Sunday, May 4, 2008

Bad pictures

One thing I try to do when I take photos is make them look like what I see in my head with my eyes, which is easier said than done. The camera doesn't receive light like the eyeball does, and what your brain does to images is even more complicated. Then you also have to account for your eyes seeing a wider angle view than your camera, and that motion makes things stand out in your vision. The latter is why forest pictures are hard to do; the lack of perspective from moving means that the trees have no depth.

So these are a few photos that didn't really work, not because of technical problems like blurriness, but because the camera isn't an eyeball attached to a brain, or specifically, my brain.

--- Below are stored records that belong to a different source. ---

Ge1 Mg2 O6 Ti1 (R3, no. 146), temperature: 300 by HSE06 → lattice contribution to the thermal conductivity at 300 K, maximum over all directions (Boltzmann transport, HSE06) 10.49 W/m-K, directionally averaged lattice thermal conductivity κL of the isotopically pure crystal at 300 K from the HSE06 phonon BTE 10.31 W/m-K, τ_4ph⁻¹/τ_tot⁻¹ for heat-carrying phonons at T = 300 K (HSE06, Boltzmann equation) 3.7 %, cutoff MFP giving half of the total lattice thermal conductivity at 300 K by the BTE with the HSE06 hybrid functional 51.7 nm, a-axis lattice thermal conductivity at 300 K (BTE, HSE06) 10.49 W/m-K, phononic thermal conductivity κph parallel to the crystallographic b axis at 300 K from the BTE at the HSE06 level 10.49 W/m-K
Hf2 Lu1 Mg1 N4 (Imma, no. 74), (001) slab by r2SCAN → E_surf 1.5 J m⁻²
N2 W1 Zr2 (I4/mmm, no. 139), (001) slab by r2SCAN → E_surf 1.5 J m⁻²
HfSe2S (P21/m) by r2SCAN+rVV10, without spin-orbit coupling → me* 0.31 m₀
Cs2 In2 O3 (R32, no. 155) by r2SCAN+rVV10 → max. AOFM for longitudinal acoustic waves 31.68 10⁻¹⁵ s³/kg, maximum Brillouin figure of merit n⁷p²/(ρv) 232.4 10⁻⁹ m² s/kg, orientation-averaged dn/dp -5.44 10⁻³ per GPa, maximum stress-optic coefficient 21.1 per TPa
Fe3Ge (Pm-3m), (221) surface by r2SCAN → E_surf 2.0 J m⁻²
B4 O1 Sc2 Ti1 (R-3m, no. 166) by r2SCAN → magnetic moment per atom 0.0 μB/atom
Hf4 Sb3 Te5 (Pmm2, no. 25) by r2SCAN → average volume per atom 26 Å^3/atom
Y4ZrRh2N (C2/c), (30-1) surface by PBEsol → WF 3.2 eV
Zn2Pt2GeO8 (C2/m) by r2SCAN → theoretical density 8.21 g/cm3, ΔE vs. competing phases 88 meV atom⁻¹, atomization energy per atom 4.29 eV per atom
O4 W1 Zr1 (I41/amd, no. 141) by Boltzmann equation in r2SCAN+U → relative contribution of phonon coherences to the lattice thermal conductivity at 300 K (BTE, r2SCAN+U) 7.70 %, mean relative phonon linewidth at 300 K (BTE, r2SCAN+U) 2.43 %
Ni2 Ta1 Te2 (P-3m1, no. 164) by r2SCAN → enthalpy of formation -0.2 eV per atom
Pt3IrS8 (P2/m) by HSE06 → computed band gap Eg 0.5 eV
Sr3PbO4 (R3m), carriers: holes by HSE06 without spin-orbit coupling, at 300 K → non-SOC HSE06 hole DOS mass 0.34 m₀
ordered Ba2AuAs0.25P0.75 (Pm-3m, no. 221), temperature: 600, bands: hse06, carriers: holes, doping: 19 by AMSET without the carriers' screening of phonons (r2SCAN's bands fitted to HSE06's, with spin-orbit coupling) → p-type Seebeck coefficient S (10¹⁹ cm⁻³, 600 K, AMSET) 439 μV/K, p-type PF_max (AMSET, 600 K) 81.5 μW/(cm K²), maximum p-type power factor along the best axis at 600 K from AMSET 81.5 μW/(cm K²), ratio of the maximum p-type power factor along the best axis to the worst-axis power factor at the same carrier concentration (AMSET, 600 K) 1.0, maximum p-type thermoelectric figure of merit at 600 K (assumed κL) 1.24
Bi1 La1 S3 (P21/c, no. 14) by r2SCAN → average volume per atom 28 Å^3/atom
wurtzite SiC by Boltzmann equation in r2SCAN → wave-like tunneling fraction of the lattice thermal conductivity at 300 K calculated with r2SCAN 0.00 %, lattice thermal conductivity anisotropy ratio κ_max/κ_min at 300 K (BTE, r2SCAN) 1.17, lowest directional κL at 300 K (r2SCAN, phonon BTE) 428.99 W/m-K, mean relative phonon linewidth at 300 K (r2SCAN) 0.1 %, average κL at 300 K (BTE, r2SCAN) 477.40 W/m-K [experiment: SiC (4H, P63mc): thermal conductivity 4.9 W/(cm K) (300 K)]
KVWO6 (P212121) by r2SCAN → magnetic moment per atom 0.0 μB/atom
CsLiZn2Te3 (P42/mmc), (112) surface by r2SCAN+rVV10 → E_surf 0.3 J m⁻²
K1 Mn7 O12 (Im-3, no. 204) by r2SCAN → magnetic moment per atom 1.3 μB/atom
Nb1 S4 Tc1 (Pmma, no. 51) by HSE06+D3 → enthalpy of formation -1.1 eV per atom
CsTl2LaSeS2 (P21/m) by r2SCAN+rVV10 → magnetic moment per atom 0.0 μB/atom
La1 Mn2 N1 Te2 (Pmmn, no. 59) by r2SCAN → max. atomic moment 3.54 μB, μ0M 0.00 T, magnetic energy difference ΔE = E_other − EFM (lowest-energy other order) -262 meV per magnetic atom
KAg3Au2 (P6/mmm) by r2SCAN → enthalpy of formation -0.1 eV per atom
Ru1 Si1 Ta1 (Pnma, no. 62) by r2SCAN → width of the hyperbolic energy window 0.00 eV, metric chroma (C*) 2, lightness L* 78, CIELAB a* -1, yellowness (b*) 2, smallest eigenvalue of the plasma frequency tensor 2.59 eV
ordered Hf0.5Zr0.5PtGe (P-4m2, no. 115), (100) slab by r2SCAN (remark: may be polar) → E_surf 2.1 J m⁻²
Al3 Ge3 Y1 (R-3, no. 148) by Meep, on r2SCAN → image contrast of the mask's dense lines 91.6 %, mask-induced best-focus difference between two pitches 14.8 nm
Cu11 Ge1 Se16 Zn4 (R3m, no. 160) by r2SCAN → lowest plasma frequency ωp along any direction 1.40 eV, maximum directional plasma frequency ωp,max 2.25 eV, ωp,a 2.25 eV, plasma frequency for light polarized along b 2.25 eV, ħω_p,c 1.40 eV, root-mean-square band velocity at EF 2.26 10⁵ m/s
Al2 Bi1 O12 Rb1 Ti2 Y2 (Cm, no. 8) by DD-RSH-CAM with spin-orbit coupling → computed DD-RSH-CAM Eg(min. direct) − Eg(fundamental) 0.05 eV
Co2 Lu1 Si2 (Pbcm, no. 57) by r2SCAN → average volume per atom 13 Å^3/atom
Bi1 Ir6 Sn5 (P-6, no. 174) by r2SCAN → average volume per atom 20 Å^3/atom
AlB2-type ScB2 (P6/mmm, no. 191), (11-22) slab by r2SCAN → WF 3.7 eV [experiment: ScB2 (P6/mmm): work function 2.9 eV (Richardson constant 4.6 A/cm2K2)]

This one I took because it is the first spot on the Shelby Bottoms Greenway from which you can see the new bridge. The bridge is easy to see in person; not so much in the photo. (Look just below the horizon, in the center.) Here's another distance problem. The idea was to get a photo of the boat, but actually make it the center of the photo, I had to zoom way in.

Here's the opposite problem; the photo shows more detail than the eye sees. I took this one because the light and shadows were very dramatic. I was wearing a hat and sunglasses and still couldn't see what was in the shadows. But that's not the case in the photo.

Last, here's a photo that turned out pretty well. It has the slug and its slime trail, which I wanted, and it's in focus. But photographs of pavement up-close always look too light. I think of pavement as black, although when worn it really is gray. The color may be accurate here but it doesn't "feel" right.

1 comment:

Anonymous said...

Know what you mean. Somedays I have telescopic eyes, focusing on some detail which I can't even really pull in with my 10x zoom. Then there are wide angle days but that really requires a specialized 18 or 21 mm wide angle lens...

Then there is the fact that your eyes can accomodate a greater light range than film or digital sensors can. Film is limite to about 3 stops, same for digital sensors. The human eye can do about five. That is why when you see a picture with high and low highlights - you can see both but your camera is going the low ones and be washed out in the high ones or the low ones will be pretty much pitch black. You can get around this by using HDR techniques but the picture look odd to the eye because your eyes are not expecting to see that much range in anything except "realtime". Such is life!